Jamie Leach is a self-described “Innovationer™” who, after a close call with her seven-month-old son, leveraged her experience as a registered nurse and mom to start Leachco, Inc., a small, family-owned business based in Ada, Oklahoma, that’s determined to make the world safer for babies.
An overzealous government agency, however, is just as determined to punish the company—seeking to declare one of their infant products a “safety hazard” through arbitrary proceedings and projections of imaginary consumer behavior. With their company pride and livelihoods on the line, the Leaches are fighting back.
Jamie and Clyde Leach formed Leachco in 1988, a few months after their then-seven-month-old Alex nearly fell out of a restaurant highchair. Jamie was alarmed, but she quickly repurposed her purse strap to safely secure Alex to the chair.
Within the next few days, Jamie’s creativity kicked in and she assembled a homemade safety wrap using dental floss, tape, and a kitchen hand towel. The “Wiggle Wrap” became an instant hit with other parents and sparked the idea for a company focused on childcare products.
Today, Leachco boasts a wide variety of products—all designed by Jamie and a staff of around 40 employees, including the couple’s three now-adult children.

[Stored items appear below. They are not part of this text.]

DFT results

Task: estimate the GGA-PBE result for Ba₄Hf₂ZrPbO₁₂ (#139).
Answer: V/N 15.3 A^3/atom

Task: estimate the HSE06@PBE result for HfSiC₂ (112̄0) (#186) (6.7 Å thick).
Answer: calculated Eg (direct) 1.822 eV

Task: estimate the GGA-PBEsol result for Sr₂BiNbO₆ (#87).
Answer: ΔEf -2.56 eV atom⁻¹

Q: What does PET-OMAD-S (machine-learned potential) give for Ti₂Zn₃Rh₃ (#69)?
A: The Debye temperature (elastic) is 344.4 K.

Task: estimate the GGA-PBE result for lead replacing niobium (Pb_Nb) in TaNb₂C₃ (#164) (1/8 substitution).
Answer: a 3.206 Å, c lattice constant 7.833 Å, mean distance between the dopant and its 6 nearest neighbours 2.363 Å and ΔV_atom/V_atom 3.476 %

Q: What does GGA-PBEsol give for ordered Sn₀.₂₅Ge₀.₇₅S₁.₂₅Se₀.₇₅ (#8)?
A: The density is 4.763 g/cm^3, the mean nearest-neighbour distance is 2.465 Å, the a is 12.16 Å, the unit cell dimension b is 7.121 Å, the c lattice constant is 7.143 Å and the conventional unit-cell parameter β is 124.2 °.

Task: estimate the GGA-PBE result for a neutral O vacancy (next to 1 Mo and 1 Re) in ReMoO6 (P4mm) (32-atom cell).
Answer: electronic density of states near the Fermi level (within about 0.4 eV) 0.220 states/eV per atom

Task: estimate the GGA-PBEsol result for the (110) surface of chalcopyrite CuInSe2 (I-42d) (6.2 Å film).
Answer: ionisation energy 5.21 eV
In experiments on CuInSe2 (I-42d), the ionisation energy is 5.65 eV (single crystal, (011) face, photoelectron spectroscopy).

Q: What does GGA-PBEsol give for NbMo₂ (101̄0) (#164) (13.1 Å thick) (remark: doubtful: the cells may differ in a second way, such as a distortion that only some of them made, so their differences needn't come from the stated change)?
A: The surface formation energy is 2.56 J/m².

Q: What does GGA-PBE give for the (001) surface of rock-salt NbC (Fm-3m) (13.4 Å film)?
A: The electron work function is 3.72 eV.
In experiments on NbC (Fm-3m), the work function is 4.1 eV.

Task: estimate the LDA result for aluminum replacing tin (Al_Sn) in inverse spinel magnesium orthostannate (#74) (1/4 substitution).
Answer: net magnetic moment of the simulation cell (spin only) 1 μ_B and highest spin magnetic moment among all atomic sites 0.225 μ_B

Q: What does GGA-PBEsol give for CoCu (001) (#59) (5.0 Å thick)?
A: The mean nearest-neighbour distance is 2.410 Å, the separation of the film's two opposite outermost atomic planes is 3.705 Å and the smallest interatomic separation is 2.410 Å.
Simulation summary

According to HSE06, Cd6S5Te in R3 (+0.5% uniaxial strain along [1-100]) has a volume of 27 Å3/atom.

According to vdW-DF-C09, cubic Li-Ta-Rh-Tl compound LiTaRhTl in F-43m has a volume of 16 Å3/atom.

At the r2SCAN level, tetragonal Sr4GeS5 in I4/m shows a volume of 26 Å3/atom.

According to r2SCAN, Cu2ZnSnS4 in Pmn21 (-2.4% biaxial strain in the (010) plane) has a volume of 19 Å3/atom. Measurements on unstrained Cu2ZnSnS4 (I-4) find a volume of 20.02 Å³/atom (293 K, diffraction).

According to r2SCAN, tetragonal V-W-Al compound V3W2Al in P4/mmm has a volume of 14 Å3/atom.

At the PET-OMat-S (machine-learned potential) level, NiCo2Ge2 in P4/mbm (at 10 GPa) shows a volume of 12 Å3/atom.

At the rev-vdW-DF2 level, tellurite (TeO2) (at 6 GPa) shows a volume of 14 Å3/atom. Experimentally, TeO2 (Pbca) at ambient pressure has a volume of 15.36 Å³/atom (diffraction).

According to SevenNet-l3i5+D3(BJ) (machine-learned potential), monoclinic BiSeI in P21/m has a volume of 35 Å3/atom. Experiment gives BiSeI (Pnma) a volume of 32.34 Å³/atom (293 K, diffraction).

According to revTPSS, tetragonal Ge3SeTe2 in I4/mmm has a volume of 24 Å3/atom.

According to SevenNet-l3i5 (machine-learned potential), triclinic HfTiMo2O10 (hafnium titanium molybdenum oxide) in P-1 has a volume of 17 Å3/atom.

At the SevenNet-0 (machine-learned potential) level, cubic Sc-Cu-Sn compound ScCu4Sn in F-43m shows a volume of 15 Å3/atom.

According to SevenNet-0 (machine-learned potential), orthorhombic Sn2CSi5 in Cmm2 has a volume of 20 Å3/atom.

At the TM level, MgPtSi in Pnma shows a volume of 16 Å3/atom.

At the PET-OMat-S (machine-learned potential) level, Cu3Ag2Sn in Amm2 (+3.6% uniaxial strain along [100]) shows a volume of 16 Å3/atom.

According to HSE06, trigonal Cd3Hg3S2Se4 in P3m1 has a volume of 28 Å3/atom.

At the MACE-MPA-0 (machine-learned potential) level, monoclinic Mn3AsCl2Br in Pm shows a volume of 30 Å3/atom.

According to r2SCAN, tetragonal URh2Si2 (uranium rhodium silicide) in I4/mmm has a volume of 16 Å3/atom. Experiment gives URh2Si2 (I4/mmm) a volume of 16.10 Å³/atom (diffraction).

At the SevenNet-0 (machine-learned potential) level, NbNi2Fe in P4/mmm shows a volume of 13 Å3/atom.

According to SevenNet-0 (machine-learned potential), orthorhombic FeMn2Si2 (iron manganese silicide) in Immm (remark: doubtful: it relaxed to a cell whose proportions differ from the given one's by over 8%) has a volume of 12 Å3/atom.

At the PET-OMat-S+D3(BJ) (machine-learned potential) level, C2HI5 in Pnma (at 1.5 GPa) shows a volume of 28 Å3/atom.

At the PBEsol level, rhombohedral YCuO3 (yttrium copper oxide) in R-3c shows a volume of 11 Å3/atom.

According to r2SCAN, tetragonal Ca-Ni-Au-Ga compound Ca2NiAu3Ga4 in P-4m2 (+1.2% biaxial strain in the (100) plane) has a volume of 19 Å3/atom.

At the r2SCAN level, rhombohedral Zr-Ir-Co compound Zr4Ir2Co in R-3m (at 8 GPa) shows a volume of 18 Å3/atom.

According to HSE12s+SOC, Sr2Ag2PSb in P-6m2 (+1.5% biaxial strain in the (10-10) plane) has a volume of 27 Å3/atom.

Along the way, Jamie expanded the company from her homemade invention to dozens of successful products including the Podster® infant lounger. The Podster® provides parents and caregivers a safe, supervised place for infants. And it’s popular. Leachco has sold 180,000 Podsters® since they hit the market in 2009.

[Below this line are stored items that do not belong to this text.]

DFT results

Ge$_{2}$S$_{3}$Se in P-3m1 by rVV10 -> bulk modulus B 40 GPa
In$_{2}$Au in Fm-3m, +1.5% uniaxial deformation along [110] by DFT (r2SCAN) -> min. optical phonon freq. at Γ (imag. as negative) 111.2 1/cm
Ti4CuZn in P4/mmm by optB88-vdW (remark: doubtful: it includes the strain energy of another functional's geometry) -> ΔH$_{f}$ -0.14 eV per atom
Mo$_{2}$CaO$_{5}$ in P2$_{1}$/m, biaxial ε$_{∥}$ = -1.5%, (100) plane by r2SCAN+SOC -> density of states within about 0.4 eV of the Fermi energy 0.394 states/eV per atom
SrMgZn2HF7 in Amm2 by hybrid DFT (HSE06) -> ΔH$_{f}$ -2.74 eV per atom
Cu$_{2}$CaSiSe$_{4}$ in I-42m by hybrid DFT (HSE06) -> elastic stiffness c13 46.59 GPa, elastic stiffness c33 45.12 GPa, elastic stiffness c44 22.68 GPa, Poisson's ratio ν$_{H}$ in the Hill approximation 0.373, speed of sound (longitudinal, polycrystalline) 3.935 km/s, aggregate shear-wave velocity V$_{S}$ 1.773 km/s
K2TlVSe4 in I-42m, -1% uniaxial strain along [001] by PET-OMat-S+D3(BJ) (machine-learned potential) (remark: without LO-TO splitting) -> highest optical phonon frequency at Γ 371 1/cm
GaInB$_{2}$N$_{4}$ in Amm2 by DFT (r2SCAN) -> computed band gap 2.23 eV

Simulation summary

With r²SCAN+rVV10, we obtain for Na3TlI4 (I4/mmm) a formation energy of -1.25 eV per atom.

With r²SCAN, we obtain for PbAl2S4 (Cccm) a computed smallest direct gap of 3.04 eV.

With r²SCAN, we obtain for Pr2Co2Si2I (C2/c) a calculated density of 6.10 g/cc, an energy above the lowest-energy combination of other phases of 11 meV atom⁻¹ and a total DOS at the Fermi energy of 0.20 per eV per atom.

With PBE-D3, we obtain for Be ZIF with Cl at position 2 and H at 4 and 5 a bulk modulus K of 14.4 GPa, an ε(0) of 2.21 and a calculated density of 1.10 g/cc.

With r²SCAN+rVV10, we obtain for PbLaCuS3 (Pnma) an average electron effective mass of 0.42 m0.

Calculations on YBiSnTe4 (P21/m) with r²SCAN+rVV10 yield an E_exfol of 26.1 meV Å⁻² and a non-dispersion part of the exfoliation energy of 11.7 meV Å⁻².

Calculations on PtSiS (P213) with r²SCAN yield a calculated density of 8.65 g/cc, an energy above the lowest-energy combination of other phases of 36 meV atom⁻¹ and an atomisation energy per atom of 5.23 eV per atom.

Calculations on BaCuGe (P63/mmc) with r²SCAN+rVV10 yield a mean atomic volume of 25.6 Å³ per atom.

Leachco was born specifically out of a concern for the safety of babies. So naturally the Leaches have been vigilant about product safety since day one. The Leaches are especially cognizant about the risks associated with sleeping infants. Each Podster® comes with explicit instructions and warnings for use only with awake and supervised infants.
Even with those warnings, in the 13 years the Podster® has been in use, two infants have died, but not because of the Podster®. In one instance, a daycare center placed a baby and a Podster® in a crib and left the baby unsupervised for more than 90 minutes—contrary to Leachco’s warnings, state regulations, and the daycare’s own rules. The daycare lost its license and shut down that facility. In the other situation, a three-week-old infant was placed in the Podster® and then placed on an adult bed, between the infant’s adult parents, along with bedding and pillows, for co-sleeping—contrary to Leachco’s express warnings and instructions.
But the Consumer Product Safety Commission (CPSC) blamed Leachco in both cases. The agency claims the Podster® is defective because it’s “reasonably foreseeable” that parents and caregivers will ignore express warnings and fail to use common sense.
The claim is absurd: Consumers can ignore the warnings on any product. If CPSC’s logic were applied broadly, it would eliminate virtually every product from the market.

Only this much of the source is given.